You can see it taking shape in pages of cursive in the letterpress copybooks of J. B. Power, Land Commissioner of the Northern Pacific Railway Company. Following the financial panic of 1873, he had to find some way to revive interest in land investment; he had all those land-grant sections on his hands, and no one was buying. The success of some modest homesteaders raising wheat, and the existence of a lot of discontented bondholders of the railway, gave Power an idea: let the holders redeem their bonds with railroad lands, jump-start big-time wheat farming on them, and initiate farming on a grand scale, bonanza farming, in the Red River Valley of the North.
It was Power—all this is in his letterpress copybooks, passed on to his heirs, and brought into NDSU’s Institute for Regional Studies by Professor Sackett in 1955—Power who pulled together the first combination of landholders to make a bonanza farm in 1874, Power who recruited Oliver Dalrymple to manage the 13,000-acre operation. Dalrymple’s success, heralded by Power, inspired others. Power is rightly remembered as the father of bonanza farming.
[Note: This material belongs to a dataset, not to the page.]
0.4443, 0.2151], ["H", 0.7277, 0.0807, 0.3159], ["H", 0.1752, 0.6346, 0.2187], ["H", 0.3596, 0.807, 0.883], ["H", 0.703, 0.3042, 0.8831], ["H", 0.3849, 0.5276, 0.9101], ["H", 0.4899, 0.1071, 0.8413]]}, "definitions": "The barrier for holes is the channel's valence edge less the insulator's, and that for electrons is the insulator's conduction edge less the channel's. By our own rule, the glass's valence edge passes over one filled level for every 20 anions, which in oxides usually puts it 0.2 to 0.7 eV under the highest, and with nitrogen can put it further. Its conduction edge passes over up to as many empty levels that are spread over fewer than ten atoms.", "run_times": ["r²SCAN and HSE06 on the channel in our DFT code, 2 runs (3 to 12 atoms): 17 to 235 s each on 16 vCPUs (AMD EPYC, Intel Xeon).", "melt, quench and vibrations of the glass with PET-MAD, 6 runs (112 atoms): 2,403 to 2,603 s each on 4 vCPUs (AMD EPYC).", "r²SCAN relaxation of the glass in our DFT code, 6 runs (112 atoms): 119 to 552 s each on 16 vCPUs (AMD EPYC, Intel Xeon).", "levels of the glass in our DFT code, once with HSE06 and twice with dielectric-dependent PBE0, 6 runs (112 atoms): 223 to 451 s each on 16 vCPUs (AMD EPYC, Intel Xeon).", "melt and quench of the film with PET-MAD, 16 runs (166 atoms): 2,408 to 3,387 s each on 4 vCPUs (AMD EPYC).", "relaxation of the sheet on the film with PET-MAD and D3, 16 runs (202 atoms): 438 to 1,472 s each on 4 vCPUs (AMD EPYC).", "r²SCAN+rVV10 relaxation of the stack in our DFT code, 16 runs (202 atoms): 120 to 511 s each on 16 vCPUs (AMD EPYC, Intel Xeon)."]}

He was proud of his work to develop the country. Still, while he preached wheat, wheat, wheat to his bonanza farmer friends, he himself quietly acquired six thousand acres of land, not in level, prime wheat country, but down on the northern edge of the sandy Sheyenne delta, there to develop a stock-raising operation. You discover the logic of this not in his letters but on the land, just south of the town of Leonard; look it over, see how it sits on the edge of two environments, comprising lands for grazing, lands for grain-growing, and lands for forage. He called the place Helendale, named for his wife. Power was prescient enough to know that wheat monoculture would have problems in future.
Power, too, was an early president of North Dakota Agricultural College, where, as an old-fashioned Republican, he tangled first with the Populists and then with the Mackenzie machine, which deposed him. Still, he remained active in college affairs, traveling with the college’s farmer institutes that toured the state in dedicated railroad coaches to preach better farming. It is interesting to see what he had to say, and how he placed himself into the land’s history. In the first decade of the twentieth century, although across the country people enjoyed farm prosperity, wheat farming in the valley was having an agronomic identity crisis. Soil depletion, weed infestation, and the end of the bonanza boom were concerns.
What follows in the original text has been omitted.